Task prompt
According to the text on making the sums of two arrays equal, what value should be returned if it is not possible to make those sums equal?
══ Given text ══
7. Equal Sum Arrays With Minimum Number of Operations

You are given two arrays of integers nums1 and nums2, possibly of different lengths. The values in the arrays are between 1 and 6, inclusive.

In one operation, you can change any integer's value in any of the arrays to any value between 1 and 6, inclusive.

Return the minimum number of operations required to make the sum of values in nums1 equal to the sum of values in nums2. Return -1​​​​​ if it is not possible to make the sum of the two arrays equal.

Example 1:
Input: nums1 = [1,2,3,4,5,6], nums2 = [1,1,2,2,2,2]
Output: 3
Explanation: You can make the sums of nums1 and nums2 equal with 3 operations. All indices are 0-indexed.
- Change nums2[0] to 6. nums1 = [1,2,3,4,5,6], nums2 = [6,1,2,2,2,2].
- Change nums1[5] to 1. nums1 = [1,2,3,4,5,1], nums2 = [6,1,2,2,2,2].
- Change nums1[2] to 2. nums1 = [1,2,2,4,5,1], nums2 = [6,1,2,2,2,2].

Example 2:
Input: nums1 = [1,1,1,1,1,1,1], nums2 = [6]
Output: -1
Explanation: There is no way to decrease the sum of nums1 or to increase the sum of nums2 to make them equal.
Example 3:
Input: nums1 = [6,6], nums2 = [1]

Output: 3
Explanation: You can make the sums of nums1 and nums2 equal with 3 operations. All indices are 0-indexed. 
- Change nums1[0] to 2. nums1 = [2,6], nums2 = [1].
- Change nums1[1] to 2. nums1 = [2,2], nums2 = [1].
- Change nums2[0] to 4. nums1 = [2,2], nums2 = [4].

Solution: (Greedy)

1.In order to make the two sum's equal, we need either to increase to 6 the numbers in the smaller sum array or decrease to 1 the numbers in the bigger sum array

2. Since we want to complete the task with minimum operations, it is optimal to choose the greater between the increase and decrease. Hence this is a greedy algorithm.

Note: If all numbers in an array increasing to 6 still ends up with a sum less than the sum of the other array with all numbers decreasing to 1's, then it is impossible to make their sums equal.

class Solution
{
public:
    int minOperations(vector<int> &nums1, vector<int> &nums2)
    {

        sort(nums1.begin(), nums1.end(), greater<int>());
        sort(nums2.begin(), nums2.end());

        int s1 = 0, s2 = 0;
        for (int i = 0; i < nums1.size(); i++)
        {
            s1 += nums1[i];
        }

        for (int i = 0; i < nums2.size(); i++)
        {
            s2 += nums2[i];
        }

        if (s2 > s1)
═══
══ Dataset ══
{"compound": "mercury zinc sulfide HgZn2S3", "space_group": "P3m1", "system": "(11-20) surface plane, 5.8 Å thin film", "method": "HISS", "theoretical direct gap Eg,dir [eV]": 3.198}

Calculated properties

Within r2SCAN on r2SCAN+rVV10 geometries, a free-standing (011) film of 8 cation layers cut from polar orthorhombic (Pca21) HfO2 (polar axis c, with 2 H2O taken up on each face and 1 × (H⁺ taken off on the positive face and H⁺ added on the negative face) per 37 Å² cell) (remark: not checked against measurements; sensitive to the arrangement of H) is found to have an E_vac(P+ face) − E_vac(P− face) of 1.38 eV. Within r2SCAN on r2SCAN+rVV10 geometries, an unsupported 5-cation-layer (111) slab cleaved from ferroelectric o-ZrO2 (Pca21) (polar axis ∥ c, 1 O_ads (peroxide)/46 Å² on each face) (remark: not checked against measurements; it may have no barrier to the lower form; only metastable) is found to have an E_vac(P+ face) − E_vac(P− face) of -1.89 eV. a free-standing (001) film of 6 cation layers cut from polar orthorhombic (Pca21) Hf0.5Zr0.5O2 (polar axis c, Hf and Zr in alternate planes, with 2 × (O replaced by NH) on each face per 26 Å² cell, faces named by its polarization as cut) was studied in HSE06 on r2SCAN+rVV10 geometries (remark: not checked against measurements; the film left that phase as it relaxed, and what it became depends on the search; sensitive to the arrangement of H), where its E_vac(P+ face) − E_vac(P− face) equals 0.00 eV.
DFT results

- InGa2AlP4 in Amm2: DFT-r2SCAN calculated largest energy gap near the Fermi level 1.670 eV, calculated gap between the highest occupied and lowest unoccupied levels 1.670 eV
- orthorhombic Ta2O5 (tantala) in Cmmm, #65, cerium incorporated on the tantalum sublattice, 1 out of 12: DFT-HSE06 calculated largest energy gap near the Fermi level 3.724 eV, calculated gap between the highest occupied and lowest unoccupied levels 0.000 eV [lab value: undoped Ta2O5 (phase not stated): band gap = 3.9 eV]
Compound, Space group, Method, Average volume per atom [Å3/atom], measured
wurtzite ZnTe, -, DFT (r2SCAN), 28.6, volume = 27.59 Å³/atom (diffraction)
Mg2CdZnS4, "Pmn21, No. 31", r²SCAN+rVV10, 22.2, -
Hf3Se2, "I4/mmm, No. 139", r²SCAN+rVV10, 21.1, -
Mn2AgZn9, "P4/mmm, No. 123", DFT (r2SCAN), 14.2, -
CsPaO3, "Pm-3m, No. 221", DFT (r2SCAN), 17.4, -
Zr2CoNi, "Amm2, No. 38", DFT (r2SCAN), 16.4, -
CaB2C6, "Fmm2, No. 42", hybrid DFT (HSE06), 11.4, -
Ca(OH)Cl, "P63mc, No. 186", HSE06+D3, 15.4, -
At the r2SCAN meta-GGA level, MgZr6Te2 in P-62m, no. 189 shows a modulus of elasticity in shear of 44.5 GPa, a Young's modulus of elasticity of 117 GPa, a Poisson's coefficient ν of 0.31, a mass per unit volume of 6.75 g cm⁻³, a bulk modulus of 103 GPa and an A^U of 0.12.

At the r2SCAN meta-GGA level, SrMgPdZn2 in Imm2 shows a shortest Pd–Zn bond length of 2.57 Å, a shortest Mg–Pd bond length of 2.64 Å and a shortest Sr–Pd bond length of 3.27 Å.

At the r2SCAN meta-GGA level, La2Ir2Al in Immm shows a reflectance at 450 nm of 48 %, a reflectance at 550 nm of 44 %, a reflectance at 633 nm of 47 % and a reflectance at 650 nm of 48 %.

At the r2SCAN meta-GGA level, Pd2Ag2Bi in C2/m, no. 12 shows a worst-axis resistivity scaling figure of merit ρ0 × λ of 20.5 ×10⁻¹⁶ Ω m².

According to HISS, Fe4 Ir1 (I4/m) has a volume of 12.8 Å3/atom.
At the r2SCAN+SOC level, Ag2 F6 Pt1 (R-3) (under +0.75% shear between [1-100] and [0001]) shows an energy difference ΔE with respect to the unstrained lattice of 0.026 meV atom⁻¹ and a shearing stress of 0.076 GPa.
According to DFT (r2SCAN), O6 Se1 Sr2 Zn1 (Fm-3m) has an electron effective mass m* of 0.23 mₑ.
At the vdW-DF-cx level, Au2 Ir1 Mg3 (P4/mmm) shows a ΔE_f of -0.50 eV/atom.
At the PET-MAD-S 1.6 (machine-learned potential) level, Cd5 Hg1 S4 Te2 (P1) (remark: without LO-TO splitting) shows a highest phonon wavenumber at q = 0 (without LO–TO splitting) of 278 cm⁻¹.
At the DFT-LDA level, As4 Ga6 P1 Sb1 (Pmm2) (remark: doubtful: it includes the strain energy of another functional's geometry) shows a ΔE_f of -0.28 eV/atom.
At the MACE-MPA-0 (machine-learned potential) level, Bi1 P1 Sc2 (P63/mmc) (P = 1.5 GPa) (remark: without LO-TO splitting) shows a highest phonon wavenumber at q = 0 (without LO–TO splitting) of 330 cm⁻¹.
At the DFT-LDA level, Cu1 Mg1 Pd2 (P4/mmm) shows a ΔE_f of -0.46 eV/atom.
According to HISS, As1 Bi3 In4 (P-43m) has a calculated energy gap of 0.00 eV.
At the DFT (PBEsol) level, KNa2MgH5 (Immm) shows a polycrystalline shear wave velocity of 3.565 km s⁻¹ and a Debye temperature from elastic constants of 488.8 K.
At the DFT-LDA level, La2Al2SeS3 (Pm) (remark: doubtful: it includes the strain energy of another functional's geometry) shows a ΔE_f of -1.53 eV/atom.
According to PBEsol+SOC, Ag3 As1 Se4 (P-43m) ((111) plane strained biaxially by -1.6%) has a calculated energy gap of 0.00 eV.
According to PET-OMat-S (machine-learned potential), Co1 Ru1 Ta4 (I422) has a volume of 16.5 Å3/atom.
According to DFT (PBEsol), TiGaN2 (P4/mmm) has a bulk modulus B_0 of 239 GPa.
At the hybrid DFT (HSE06) level, K2AcLaSe4 (P2/m) (on the lattice of K2AcLaS4) shows a calculated energy gap of 2.94 eV.
According to DFT (PBEsol), Cd2 Hg1 Se3 (P-4m2) (remark: without LO-TO splitting) has a highest phonon wavenumber at q = 0 (without LO–TO splitting) of 189 cm⁻¹.
According to DFT (PBEsol), La3 Sb2 Te1 (P-3m1) has a minimum optical phonon frequency ω_min at the Γ point (imaginary modes negative) of 71.60 cm⁻¹, a phonon-limited basal-plane resistivity at 300 K of 24.01 μΩ cm, a ρ_ph(300 K) along c of 24.40 μΩ cm, an EPC constant λ of 0.200 and an electron mean free path λ (300 K) of 11.33 nm.
At the DFT (r2SCAN) level, Cd3 O6 Sn2 Zn1 (C2) (remark: without LO-TO splitting) shows a highest phonon wavenumber at q = 0 (without LO–TO splitting) of 559 cm⁻¹.
At the PET-OMat-S (machine-learned potential) level, Ir1 Nb1 Ta2 (P4/mmm) shows a volume of 17.1 Å3/atom.
At the DFT (r2SCAN) level, lutetium monotelluride (P4/nmm) (remark: doubtful) shows a phonon-limited basal-plane resistivity at 300 K of 72.17 μΩ cm, an EPC constant λ of 1.214 and an electron mean free path λ (300 K) of 2.167 nm.
At the hybrid DFT (HSE06) level, Co4 Rh1 Ta1 (F-43m) (remark: doubtful) shows a volume of 12.8 Å3/atom.
At the DFT (PBEsol) level, Ga3AlN3As (P3m1) shows a mean density of states in a window of roughly ±0.2 eV centred on E_F of 0.132 states/eV per atom.
According to DFT (r2SCAN), C1 N1 V4 (P-3m1) (fixed Ta4CN cell) has a mean density of states in a window of roughly ±0.2 eV centred on E_F of 0.799 states/eV per atom, a ħω_p (directional average) of 2.866 eV, an in-plane Drude plasma frequency of 2.826 eV, a Drude plasma energy ħω_p along the c axis of 2.943 eV, a directionally averaged resistivity–mean free path product of 16.43 10⁻¹⁶ Ω m² and a ρ_0λ within the basal plane of 15.70 10⁻¹⁶ Ω m².
At the r2SCAN+D3(BJ) level, Br1 Cs1 O6 Ti1 (P312) shows a volume of 16.3 Å3/atom.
═══
Answer area
-1